This realization didn't happen as a sudden epiphany. No—as with most instances of self-understanding, there were a lot of smaller events that seemed to hint at this larger, more encompassing truth. But the direction that these hints seemed to point to was so frightening and disconcerting that, true as I knew it was, I did everything in my power to shut it down, to deny it, to talk myself out of it and to block it—with drugs, with ill-fated relationships, with isolation, anything that seemed to push that truth from view.
I can remember going to Washington, D.C., while my father was still alive, for the reintroduction to Congress of the Employment Non-Discrimination Act. After his congressional session, my dad took me onto the floor of Congress. I remember thinking at that moment how cool it would be to run for office one day. I began to envision my own career in politics and how proud I'd be to serve my country. But then it occurred to me that I'd have to be called a "congresswoman"—and that one word just stopped me short.
I got a little closer to understanding what was going on with me during my first attempt at sobriety. I recall being at an all-lesbian barbecue with some new friends. At the time, I was involved with a woman who was very social (as well as sober) and I was doing my best to expand my own social life, after being so withdrawn. Newly clearheaded, I still found myself two steps removed from the group, observing their interactions, listening to their stories and not as engaged as I could have been. And it occurred to me that day: I am not like any of these women. I'm not a femme lesbian; I'm not a jock lesbian; I'm not even a stone butch, despite my mannish shoes and clothing. I had tried on all these quintessential lesbian identities, but none of them had ever really fit. "No," I thought to myself. "I'm something other, something entirely different."

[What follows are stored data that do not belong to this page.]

Pd 4.22 10.077 10.629
Sr 0.283 5.124 10.701
Sr 2.994 7.148 10.69
Sr -0.055 13.031 10.701
Sr 2.657 15.055 10.69
Pd 0.511 0.213 12.049
Pd 0.173 8.119 12.049
Pd 3.095 4.14 12.071
Pd 2.758 12.047 12.071
Sr 3.205 1.183 13.428
Sr 0.404 3.16 13.428
Pd 1.635 6.128 13.43
Pd 4.394 6.122 13.427
Sr 2.868 9.09 13.428
Sr 0.066 11.067 13.428
Pd 1.298 14.034 13.43
Pd 4.057 14.028 13.427
Pd 0.51 0.195 14.812
Pd 3.097 4.148 14.812
Pd 0.172 8.102 14.812
Pd 2.759 12.055 14.812
Sr 0.277 5.126 16.148
Sr -0.061 13.033 16.148
Pd 1.8 2.162 16.206
Pd 4.561 2.163 16.226
Sr 2.994 7.145 16.158
Pd 1.462 10.068 16.206
Pd 4.224 10.07 16.226
Sr 2.656 15.052 16.158
Pd 3.098 4.109 17.499
Pd 2.76 12.016 17.499
Pd 0.505 0.284 17.627
Pd 0.167 8.191 17.627
Pd 1.623 6.142 18.722
Pd 1.285 14.049 18.722
Pd 4.392 6.171 18.765
Pd 4.054 14.078 18.765
Sr 3.164 0.959 19.168
Sr 0.344 3.428 19.164
Sr 2.826 8.866 19.168
Sr 0.007 11.335 19.164
Pd 3.075 4.172 20.109
Pd 2.737 12.078 20.109

The interface (30 Hf, 120 O, 40 Pd, 30 Si and 20 Sr atoms), relaxed in r2SCAN+rVV10:
240
Lattice="5.5123 0 0 -0.6751 15.8135 0 0 0 48" pbc="T T F"
O -0.031 1.599 6.699
O 3.131 4.772 6.698
O 1.581 6.87 6.699
O 4.744 10.043 6.698
O 3.194 12.141 6.699
O 0.844 15.314 6.698
Hf 4.502 3.33 6.869
Hf 0.602 8.601 6.869
Hf 2.214 13.872 6.869
O 2.877 2.126 7.158
O 4.489 7.397 7.158
O 0.589 12.668 7.158
Si 0.278 0.205 7.439
Si 1.891 5.476 7.439
Si 3.503 10.747 7.439
O 0.549 4.485 7.516
O 2.162 9.757 7.516
O 3.774 15.028 7.516
Si 2.955 2.187 8.736
Si 4.567 7.458 8.736
Si 0.667 12.729 8.736
O 4.289 3.175 8.883
O 0.389 8.446 8.883
O 2.001 13.717 8.883
O 0.404 0.3 9.118
O 2.016 5.571 9.118
O 3.629 10.842 9.118
O 3.137 0.805 9.546
O 1.688 2.768 9.546
O 4.75 6.077 9.546
O 3.301 8.039 9.546
O 0.85 11.348 9.546
O 4.913 13.31 9.546
Hf 0.305 4.306 9.834
Hf 1.918 9.577 9.834
Hf 3.53 14.848 9.834
Hf 1.39 1.03 10.907
Hf 3.002 6.301 10.907
Hf 4.614 11.572 10.907
O -0.039 2.537 11.257
O 4.026 4.492 11.257
O 1.573 7.808 11.257
O 0.126 9.763 11.257
O 3.186 13.079 11.257
O 1.739 15.034 11.257
O 1.267 5.015 11.52
O 2.879 10.287 11.52
O 4.491 15.558 11.52
O 2.858 2.115 12.011
Si 4.162 3.079 12.03
O 4.47 7.386 12.011
Si 0.262 8.351 12.03
O 0.57 12.657 12.011
Si 1.875 13.622 12.03
Si 1.406 5.118 13.133
Si 3.018 10.39 13.133
Si 4.631 15.661 13.133
O 1.097 0.812 13.153
O 2.71 6.083 13.153
O 4.322 11.354 13.153
O 4.301 3.182 13.643
O 0.401 8.454 13.643
O 2.014 13.725 13.643
O 4.002 0.392 13.93
O 1.545 3.712 13.93
O 0.102 5.663 13.93
O 3.158 8.983 13.93
O 1.714 10.934 13.93
O 4.77 14.255 13.93
Hf 2.55 1.886 14.236
Hf 4.162 7.158 14.236
Hf 0.262 12.429 14.236
Hf 5.306 3.925 15.339
Hf 1.406 9.197 15.339
Hf 3.018 14.468 15.339
O 2.241 0.149 15.645
O 0.798 2.1 15.645
O 3.854 5.42 15.645
O 2.41 7.371 15.645
O -0.046 10.691 15.645
O 4.023 12.642 15.645

Relaxed structures from a DFT study of these cases:
- an O vacancy near the interface of amorphous SiO2 on amorphous InGaZnO4
- an O vacancy with added H and F near the interface of amorphous SiO2 on amorphous InGaZnO4

They can include metastable forms and reference structures, such as a clean host or a free molecule. Learned potentials proposed many of the starting structures, and made any amorphous part.

A periodic cell (FGa20HIn20O149Si35Zn20, charge +2), relaxed in r2SCAN:
246
Lattice="11 0 0 0 11 0 0 0 26.3236" pbc="T T T"
Si 9.332 10.092 0.128
O 4.744 10.274 0.107
O 7.639 9.97 0.215
O 6.735 1.891 0.41
O 9.787 0.55 0.516
O 1.561 7.465 0.515
Zn 8.856 2.151 0.572
O 4.658 3.74 0.577
Zn 0.457 5.779 0.575
Ga 6.286 0.157 0.734
O 2.153 2.502 0.733
O 2.085 10.406 0.82
In 5.411 5.794 0.906
O 9.549 6.015 0.99
O 6.626 7.482 1.162
O 10.022 9.027 1.175
In 8.624 7.575 1.859
Ga 0.922 8.727 1.872
Zn 3.02 3.872 1.953
In 1.875 0.997 2.185
O 9.092 3.221 2.171
O 1.082 4.734 2.205
O 6.045 10.81 2.508
Zn 4.6 9.393 2.645
O 4.313 5.413 2.677
O 2.722 8.457 2.824
Ga 10.72 3.611 2.87
O 10.993 7.478 3.088
O 6.033 2.848 3.203
O 0.72 10.246 3.154
O 3.494 10.941 3.337
O 0.507 2.041 3.41
Zn 7.88 2.461 3.405
O 3.173 2.554 3.446
O 8.172 8.559 3.647
Zn 3.676 6.997 3.729
Ga 5.559 4.519 3.777
Zn 7.415 10.301 3.836
O 7.025 5.631 3.891
Zn 0.83 5.91 3.878
In 5.022 1.219 4.001
Ga 2.245 9.825 4.136
O 8.547 0.845 4.24
O 5.138 8.252 4.243
O 10.378 4.522 4.519
In 10.623 0.601 4.665
Zn 6.847 7.426 4.781
In 9.972 8.169 4.766
O 2.428 6.143 4.959
Ga 2.51 2.194 5.132
In 8.419 4.946 5.33
O 6.201 10.93 5.301
O 1.712 0.552 5.428
O 4.789 4.603 5.458
O 7.286 3.189 5.673
O 2.638 9.015 5.706
O 8.587 6.967 5.841
O 10.436 9.852 5.785
O 4.212 1.869 5.917
Zn 5.048 9.362 5.926
O 0.218 7.016 6.112
O 10.046 1.826 6.349
O 1.833 3.538 6.286
Zn 10.816 3.618 6.333
Ga 3.15 4.942 6.257
In 7.869 1.204 6.364
Ga 1.94 7.508 6.508
Ga 5.656 3.525 6.736
O 6.187 7.972 6.913
O 9.399 4.78 7.3
In 1.979 10.47 7.253
O 3.199 6.413 7.417
Ga 10.029 6.6 7.487
Ga 4.489 0.976 7.632
O 4.247 10.149 7.557
O 6.1 1.865 7.655
Zn 9.969 9.836 7.657
O 8.055 10.502 7.659
O 6.446 4.917 7.83
O 3.945 3.883 7.862
Ga 7.533 8.74 7.866
Zn 5.246 6.605 7.986
O 1.623 8.579 8.18
O 2.736 1.232 8.28
O 9.22 8.075 8.297
Zn 10.308 1.627 8.357
Ga 2.337 3.023 8.386
O 8.45 2.252 8.521
O 0.294 10.959 8.46
Ga 7.939 4.07 8.634
O 0.511 3.203 8.748
O 0.451 6.098 8.723
Ga 6.828 1.497 9.432
In 2.325 6.954 9.424
O 4.392 7.633 9.485
O 5.052 0.677 9.704
Zn 4.821 4.075 9.738
Ga 10.824 4.663 9.663
O 6.893 8.88 9.728
In 4.667 9.623 9.709
O 8.986 4.952 9.92
Zn 0.885 9.615 9.962
O 6.607 3.32 10.071
H 6.72 7.919 10.087
O 3.089 3.074 10.202
O 3.614 5.551 10.584
O 6.492 6.521 10.656
O 2.776 10.112 10.689
In 3.03 1.133 10.802
O 7.608 0.683 10.906
O 10.311 10.38 10.852
O 1.416 8 11.094
In 8.394 9.7 11.057
Ga 8.121 5.983 11.178
O 0.603 4.973 11.312
Ga 4.831 6.728 11.416
O 9.686 2.564 11.49
Zn 2.455 4.277 11.565
O 9.124 7.39 11.72
Ga 10.513 0.943 11.838
O 1.228 1.614 11.929
In 7.671 2.594 11.961
O 4.742 8.538 12.037
In 0.214 6.911 12.39
F 7.759 4.728 12.514
Zn 10.742 3.793 12.63
O 5.713 2.638 12.683
In 2.706 9.039 12.714
O 3.6 0.949 12.845
O 7.618 9.446 12.963
O 4.559 5.764 13.144
O 9.885 0.041 13.411
Si 5.002 1.399 13.539
O 2.465 4.253 13.48
O 2.182 6.987 13.463
Ga 5.756 9.142 13.547
O 5.941 0.092 13.636
O 10.277 5.479 13.621
Zn 8.601 7.902 13.646
O 10.521 8.42 13.746
O 1.376 10.327 13.79
Si 3.075 5.715 13.912
Zn 7.893 0.163 13.999
In 1.848 1.639 13.991
O 8.211 2.092 14.08
O 10.88 2.6 14.127
Si 10.842 9.937 14.177
In 5.331 4.038 14.357
O 6.581 7.65 14.368
O 4.061 9.231 14.504
O 4.632 2.186 14.889
Si 9.504 2.548 14.994
Si 9.811 5.46 15.172
O 8.672 6.648 15.336
O 6.548 5.125 15.432
O 9.173 4.035 15.539
O 3.511 5.629 15.491
Si 7.005 6.63 15.558
O 10.392 10.07 15.736
O 1.96 1.908 15.958
O 0.068 5.747 16.123
Si 4.063 9.653 16.092
O 9.738 1.575 16.257
O 5.408 10.532 16.273
O 7.903 10.803 16.386
O 2.76 10.476 16.538
Si 9.512 0.039 16.685
O 4.444 3.758 16.982
O 6.642 7.242 17
Si 3.578 5.117 17.053
O 4.249 8.385 17.055
Si 6.517 0.178 17.227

Over time, it began to dawn on me that though embodied as a female, I was not a woman at all. That despite my breasts, my curves and my female genitalia, inside, I identified as a man. This meant, of course, that I was transgender, literally a man living in a woman's body. I have always felt more comfortable wearing boys'and men's clothes. Without a doubt, as a child I thought of myself as a boy. But the process of coming to terms with the reality that I am in fact transgender was horrific. It upended my entire life.
Most of us grow up with the expectation that the way we view ourselves and experience ourselves will eventually make sense. As young children and adolescents, we muddle along, helped and sometimes hindered by those who raise and care for us. We reach adulthood with varying degrees of self-understanding, hoping that a road map to a happy life will emerge. This process of figuring out our lives is never without challenges to overcome, wrong turns, successes and failures. But when something as basic as the physical body doesn't match the internal view we have in our minds, then there is a searing division within the self. And when the sex of the brain and the sex of the body clash, then the only treatment is some form of transition to the other gender. Without this treatment, in my opinion, lives are never fully lived. In many cases, they are shortened by suicide or self-destructive lifestyles.